The event, on December 4, 1998, was sponsored by the East African Breweries and dubbed: “Guinness Sunbeat Reggae Extravaganza”. Lucky Dube had been invited as the star attraction alongside London-based Jamaican reggae icon, Maxi Priest.

Touted as the most spectacular music show ever staged in Kenya, the event was also graced by other reggae notables from Jamaica, including Levi Roots, Johnny Clark, and Jah Shakah. The Big 5 of reggae were separately airlifted to Ngong Race Course in choppers that landed next to the main stage. An estimated 20,000 crowd jammed the space meant for three-quarters the number, and made the place look like a riot of reggae colours – red, yellow, and green – and a display of dreadlocks, some which reached below the waist.

The Jamaicans, perhaps on the misplaced belief that they own reggae, were the first on the stage, and Lucky Dube called in last to close the show. He didn’t disappoint, and literally snatched the crown from the brothers from the Caribbean.

It was Lucky Dube at his best give-it-all stage gymnastics, and belting out melodies in three octaves to send the crowd into a stampede that had bouncers called in.

As if in a premeditated arrangement to strike cord with Kenyans, he opened the show by playing a succession of the four hits: “I am a Prisoner”, followed by “Going Back to my Roots”, then “Together as One”, and “Different Colours, One People”. The frenzied crowd interpreted it that he was sending a message he had just come from a prison in the formerly apartheid South Africa, and was back to his roots in Kenya, the land of Mau Mau rebellion, and now we were together as one, different colours but one people. It couldn’t get better.

LUCKY TO LIVE

Born in 1964, the baby who grew up to be world star was named “Lucky” because he was a sickly child who only his single-parent mother, Sarah, believed he would survive and live to adulthood.

It is his cousin who would discover the talent in him when he was 18, and encouraged him to record his first album during a school holiday.

In later years, the cousin would recall: “When he was a boy I would hear him sing in the bathroom and think I was listening on stage, Jamaican mega stars, Bob Marley or Jimmy Cliff. At once I knew we had a new hero in the making. I made it my business to make sure he began to think of music as a career.”
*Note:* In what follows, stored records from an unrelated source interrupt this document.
At the rev-vdW-DF2 level, CoCp(CO)2 adsorbed on Si-terminated CoSi2(111) precovered with 1.3 Co(Cp) per nm² (slab cell with a surface area of 1.49 nm²) (remark: an adsorbed state may be short-lived) shows a minimum adsorbate–surface Co–Si distance of 2.39 angstrom, a d<sub>min</sub>(Co_ads-Co_surf) of 2.68 angstrom, a minimum adsorbate–surface C–Co distance of 1.81 angstrom, a longest cobalt-carbon bond length in the adsorbate of 2.17 angstrom, a maximum C-C bond length within the adsorbate of 1.45 angstrom and a longest carbon-oxygen bond length in the adsorbate of 1.20 angstrom.
At the r2SCAN+rVV10 level, H<sub>2</sub>Se on the bare p(2×2)-reconstructed Si(100) surface with buckled dimers (coverage 0.85 per nm², reacted: split into SeH (on Si) and H (on Si), 1 Se-H bond opened) shows a nonlocal dispersion component of E<sub>ads</sub> of -0.14 eV.
According to ωB97X-D3(BJ), gaseous HNiPr2 (name: diisopropylamine) has an E<sub>ZPE</sub> of 5.629 eV.
At the DFT (PBEsol) level, the band of the bend of OH bonded to Mo (mixed with the Mo-O stretch of O bonded to Al and Mo; one mode per cell) at the reacting site after the step O-MoF5* + H2O → O-MoF4(OH)* + HF (earlier: MoF6 binds at O-H and loses F as HF) on hydroxylated α-Al2O3(0001), with 15.3 bridging OH per nm² (1.4 nm² cell) (remark: not checked against measurements; the product may have lower forms) shows an infrared intensity I<sub>⊥</sub> (per cell, field perpendicular to the surface plane) of 0.4 km/mol.
At the a mean-field microkinetic model on rev-vdW-DF2 (worse than guessing on published processes) level, thermal ALD of RhAl on Al/Rh-terminated RhAl(110) from Rh(CH2CHCH2)(CO)2, then Al(C2H5)3 (doses: 10 Pa for 2 s then 100 Pa for 10 s, with 5 s purges) (remark: this model missed its lab check; the model has no sink for the precursor's carbon, so any that stays limits growth; no growth of RhAl, with solid C favoured; that may be false, as this functional puts deposition too far uphill; not yet steady) shows a net Al gain per ALD cycle at a substrate temperature of 100 °C of 0.00 atoms/nm² and a net Rh gain per ALD cycle at a substrate temperature of 100 °C of 0.0057 atoms/nm².
At the DFT (PBEsol) level, the Σ3 (441)/(225)[1-10] asymmetric tilt grain boundary in fcc Ag (remark: not checked against measurements) shows an ideal work of separation of 2.10 J/m^2.
According to DFT (r2SCAN), a Ga atom (neighbours O at 1.80, 1.82 and 1.91 Å; H at 1.63 Å; nearest metal Zn at 3.13 Å; 1.63 Å from the defect) at an O vacancy holding two H (charge 0; as two H on metals; the missing O was bonded to 2 Ga and 1 Zn; nearest metals Zn at 1.8 Å, Ga at 2.0 Å, Ga at 2.2 Å, In at 3.6 Å and Zn at 3.7 Å) in amorphous InGaZnO<sub>4</sub> cooled from the melt at 270 K/ps (remark: such values missed their lab check; a learned potential made the glass; includes a lasting rearrangement of the glass) has a ⁷¹Ga NMR quadrupolar coupling parameter C_Q of -14.3 MHz and an EFG asymmetry parameter η of 0.89.
At the HSE06 on r2SCAN+rVV10 geometries level, the polar Pca2₁ phase of HfO<sub>2</sub> with 6.25 cat.% Y and 6.25 cat.% Nb (zero stress, single Hf<sub>28</sub>Y<sub>2</sub>Nb<sub>2</sub>O<sub>64</sub> SQS, homogeneous polarization switching via the tetragonal phase) (remark: not checked against measurements) shows a polarisation switching barrier of 58.9 meV per formula unit.
According to PBEsol on HSE06 geometries, Fe on Ga's site in β-Ga2O3 (space group C2/m) (charge 0, spin 5/2, on the Ga site with 6 O at a mean 2.00 Å, about Cs symmetry, nucleus: O with 2 Ga at 1.83 to 1.95 Å and 1 Fe at 1.96 Å, 1.96 Å from the atom with the most spin, mean of 2 alike) has a ¹⁷O Fermi contact term of -13.3 MHz, an anisotropic part b of the ¹⁷O hyperfine interaction (A∥ = a<sub>iso</sub> + 2b) of -2.13 MHz, a ¹⁷O C<sub>Q</sub> of 3.97 MHz and a Voronoi spin population of the atom of 0.177 electrons.
According to DFT (r2SCAN), rs-ZnO with 25 cation% Cd (zero stress, one Zn<sub>36</sub>Cd<sub>12</sub>O<sub>48</sub> special quasirandom structure (SQS)) (remark: not checked against measurements) has a lattice constant a of 4.392 angstrom.
According to hybrid DFT (HSE06), a vacancy of Si in α-quartz SiO2 (space group P3221) (net spin 0 μB at charge 0 and 1 μB at charge -1, in a metastable form at charge 0) (remark: may be a broken-symmetry spin state; one charge is never the lowest (negative U); one vibration describes it poorly; such barriers missed their lab check, and real ones can be far lower) has a Marcus hole-capture barrier, q = -1 of 0.36 eV.
At the rev-vdW-DF2 level, NHNH* on Pt(111) (remark: this method missed its lab check) shows a ΔE<sub>ads</sub> (negative for stable adsorption) of -1.62 eV and a formation energy relative to NH<sub>3</sub>(g) and H<sub>2</sub>(g) of 1.63 eV.
According to ωB97M-V//ωB97X-D3(BJ), the gas-phase dissociative electron attachment e⁻ + Ir(O)H2 → Ir(O)H + H⁻ (remark: not checked against measurements) has a thermodynamic threshold (T = 0 K) of 2.19 eV.
According to PBEsol ΔSCF on r2SCAN geometries, a vacancy on the oxygen sublattice complexed with a vacancy on the oxygen sublattice (V<sub>O</sub>–V<sub>O</sub>) in monoclinic ordered Hf<sub>0.5</sub>Zr<sub>0.5</sub>O<sub>2</sub> (space group Pc) (polar orthorhombic phase, Hf and Zr in alternate (001) planes, charge +2, on the O site with 2 Hf at 2.04 to 2.13 Å and 1 Zr at 2.17 Å and the O site with 2 Hf at 2.12 to 2.24 Å and 2 Zr at 2.15 to 2.26 Å, atom: Zr with 6 O at 2.04 to 2.24 Å, 2.2 Å from the defect) (remark: such values missed their lab check, which had only other elements) has a ΔBE(Zr 3d) vs. defect-free bulk of -0.79 eV.
According to PBEsol on r2SCAN+rVV10 geometries, a free-standing wurtzite (P6_3mc) AlN(0001) slab with 6 cation layers ((2×2) cell, F⁻(ads) on the + face, H⁺(ads) on the − face, 4 of each per 33 Å²) (remark: not checked against measurements; unsure, as the film's gap is nearly or fully closed in r2SCAN+rVV10; includes the effect of the field from its faces' net charge) has a slab energy in excess of the bulk crystal and free HF at 0 K, divided by the total area of both surfaces of 0.079 J/m^2, a total energy referenced to the bulk P63mc wurtzite crystal and isolated HF molecules (T = 0 K) of 13.7 meV per cation and a ΔE per surface charge pair added by HF uptake, vs. the bare slab (negative if favorable) of -3.674 eV.
At the PBEsol + Boltzmann transport with a constant relaxation time level, monoclinic NbTe<sub>2</sub> (r²SCAN geometry, b < c < a setting) (remark: the same calculation in r2SCAN missed its lab check on Hall coefficients for a constant mean free path; without dispersion, so weakly bound layers or chains may lie too far apart; so anisotropic that a polycrystal's value can lie far from the mean) shows a directional mean of the ordinary Hall coefficient for ω<sub>cτ</sub> ≪ 1 at 295 K (R<sub>H</sub> < 0 for electrons) of 4.32 ×10⁻¹⁰ m³/C.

It is a gamble that paid off. At the time of his death aged 43, Lucky Dube had 22 albums to his name, sold in millions, and amassed a fortune that would have made his mother, had she lived long, be proud that she believed in the dying boy and refused to give up on him even when everybody else – including his father – ran away. Like a good son, Lucky Dube would immortalise the father he never saw with the song: “Dad Wherever You Are Remember Me”.

SANG OWN DEATH

A year after the show in Nairobi, Lucky Dube would record the song: “Crime and Corruption”. As if in a premonition, a stanza in the song had the following lines: “Do you ever worry about your car taken away from you in broad daylight down Highway 54?"

Do you ever worry about your wife becoming the woman in black?

Do you ever worry about leaving home and coming back in a coffin with a bullet through your head?”

**

On the evening of October 19, 2007, Lucky Dube drove out from his home in southern Johannesburg. With him in the grey Chrysler Sedan were his two teenage children who he was to drop at his brother’s home for a sleep-over.

As he stopped at the junction and signalled to join the highway, carjackers pounced from nowhere, pulled out the boy in the front seat, and aimed the gun at the musician. He slumped dead on the steering wheel as he crashed into a tree trying to escape with bullet wounds.

Highway robbers finally stopped him. But they couldn’t stop reggae. And they couldn’t kill his legacy.